Under construction, 06 November 2016
This page is likely to be messy and incomplete. Check back later.
A workshop held at Griffith University on 8 November 2016.
In the seminar this morning we looked at some of the ways in which web interfaces can deceive us. As researchers we need to ask questions of digital cultural collections – what do they exclude, what do they hide, how is our access to them controlled?
One way we can do this is to step outside existing collection interfaces and work with the data that sits underneath. This workshop will look at how we can do this. Along the way, we’ll explore different techniques for analysing, exhibiting, using, and seeing digtal collections.
I like to start off workshops with a quick round of Headline Roulette both because it’s fun (I hope) and because it gets us thinking about different ways we might use and explore cultural heritage data. In this case, Headline Roulette is drawing information about digitised newspaper articles from the Trove API.
This page can be annotated using Hypothes.is. As we go along you can add notes, reminders, links or clarifications. It’s easy!
Just click on the tab that appears on the right of the screen and log in. You can either comment on the whole page or highlight a section of text to annotate.
We’re also going to create a simple scrap book to store some things as we go along. It uses GitHub, which is a site for sharing, managing and collaborating on code.
Let’s set some things up:
Log in to your GitHub account.
This is a repository that contains all the bits and pieces of code that I’m going to be using today. It’s easy to make your own copy:
That’s it. GitHub should open up your brand new repository.
One of the nice things about GitHub is that as well as sharing code, it provides a simple web page hosting service. We’re going to use that today.
I’ve already set up the skeleton of a web site inside the
docs directory. We just have to tell GitHub where our webpages are:
Make sure you’re in your copy of the repository.
Click on the ‘Settings’ tab.
Scroll down until you see ‘GitHub Pages’.
In the ‘Source’ dropdown list choose ‘master branch /docs folder’.
Your website will be published at
http://[your GitHub username].github.io/asalinks-workshop/. You’ll find a link on your ‘Settings’ page. (It can take a few minutes before the site is ready.)
Let’s customise your site a little. One cool thing about GitHub is that you can edit files.
docs and then
Click on the pencil icon to start editing.
Look for the title surrounded by
<h1></h1> tags and start typing underneath.
<p>This scrapbook was created by [insert your name].</p>
The Museum of Australian Democracy has a great site where you can play around with election policy speeches from 1901 through to 1916. Have a look at the visualisations on their explore page and see what you can discover.
Even better, they give you access to the underlying data – you can easily download a complete set of the speeches in plain text for your own analysis.
One thing you can’t easily do on the MoAD site is to compare the language of speeches. How does Bill Shorten compare to Malcolm Turnbull? How does Bob Hawke compare to Ben Chifley? A simple way of trying out these sorts of comparisons is with the tool SameDiff.

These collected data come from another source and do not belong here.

First-principles data

SevenNet-0 (machine-learned potential) run on MoNiAl [P-6m2] finished: volume = 13.8 Å³/atom
hybrid DFT (HSE06) run on ZrPdSi [P-6m2] finished: volume = 16.5 Å³/atom
DFT (LDA) run on Cu2HgSnS4 [I-42m] finished: volume = 20.2 Å³/atom
hybrid DFT (HSE06) run on Pt3Au2 [P-3m1] finished: volume = 16.1 Å³/atom
DFT (LDA) run on ordered Cd0.25Hg0.75O [Pm], -2% (010) biaxial strain finished: volume = 14.6 Å³/atom
PET-OMat-S (machine-learned potential) run on MgBeSe2 [Cm] finished: volume = 21.8 Å³/atom
DFT (r2SCAN) run on Mo3AsP2 [P-6m2] finished: volume = 15.0 Å³/atom
HISS run on MgSnHg2S4 [I-42m] finished: volume = 26.4 Å³/atom
vdW-DF3-opt1 run on CaGaAlS4 [P4/nbm] finished: volume = 21.3 Å³/atom
BEEF-vdW run on Na2HgCl4 [Cmmm] finished: volume = 26.3 Å³/atom
SevenNet-0 (machine-learned potential) run on Ta3V2N5 [P-6m2] finished: volume = 10.2 Å³/atom
DFT (PBEsol) run on AlB4N5 [I-4m2], at 10 GPa finished: volume = 6.5 Å³/atom
DFT (PBEsol) run on MgZrAuAg [F-43m] finished: volume = 18.3 Å³/atom
DFT (PBEsol) run on WPtAl [P4/nmm] finished: volume = 15.1 Å³/atom
DFT (r2SCAN) run on CdNiOS [P4/nmm] finished: volume = 15.4 Å³/atom
PET-OMAD-S (machine-learned potential) run on In2S2Se [Imm2] finished: volume = 26.7 Å³/atom
r2SCAN+rVV10 run on AlB2-type VB2 finished: volume = 7.7 Å³/atom [experimental value: volume 7.82 Å³/atom (diffraction)]
MACE-MPA-0 (machine-learned potential) run on ZnIn2SnO6 [R3], ε_[0001] = +2.4%, uniaxial finished: volume = 12.7 Å³/atom
rVV10 run on TiW3S5Te3 [P3m1] finished: volume = 21.5 Å³/atom
rev-vdW-DF2 run on RhSn2 [Fm-3m], +1% (001) biaxial strain finished: volume = 22.9 Å³/atom [experimental value: unstrained RhSn2 (I4/mcm): volume 19.37 Å³/atom (diffraction)]
DFT (r2SCAN) run on CoGe2 [Fm-3m] finished: volume = 14.6 Å³/atom
DFT (PBEsol) run on chalcopyrite CuBSe2 [I-42d], -4.5% uniaxial strain along [001] finished: volume = 16.4 Å³/atom
MACE-MPA-0 (machine-learned potential) run on HfTiS4 [Pmn21] finished: volume = 22.3 Å³/atom
MS1 run on AgCu2 [Immm] finished: volume = 13.2 Å³/atom
DFT (PBEsol) run on CuAuIn4 [P4/mmm] finished: volume = 21.9 Å³/atom
OFR2 run on TiTa2Nb3 [P4/mmm] finished: volume = 17.5 Å³/atom
DFT (PBEsol) run on Mg2Co3As [R-3m] finished: volume = 13.1 Å³/atom
OFR2 run on WPt2Ni [I4/mmm] finished: volume = 13.9 Å³/atom
DFT (PBEsol) run on PtMn [P4/mmm], +0.75% biaxial strain in the (110) plane finished: volume = 14.0 Å³/atom [experimental value: unstrained PtMn (P4/mmm): volume 14.66 Å³/atom (diffraction)]
DFT (r2SCAN) run on Mg3Cd3S4Te2 [P3m1] finished: volume = 27.4 Å³/atom
DFT (r2SCAN) run on SrMg2TeO6 [R-3], under 5 GPa finished: volume = 12.3 Å³/atom
PET-OMat-S (machine-learned potential) run on In5GaN6 [P31m] finished: volume = 15.3 Å³/atom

You’ll notice that the default example is a comparison of Hillary Clinton and Donald Trump – it seems appropriate that we should have a look at that for a while. Anything interesting?
Now let’s try Australian politics.
Click on the ‘Upload files’ tab.
Click on ‘browse file 1’ and choose one of the unzipped MoAD speeches.
Repeat for ‘browse file 2’.
Which speeches are similar or dissimilar? How does language change over time, or by party?
Let’s take this analysis further by finding the most ‘significant’ phrases in each speech by calculating their TF-IDF (Term Frequency - Inverse Document Frequency) values. As I described when talking about In a word, TF-IDF can show us words or phrases that appear frequently in a particular document compared to a whole collection of documents.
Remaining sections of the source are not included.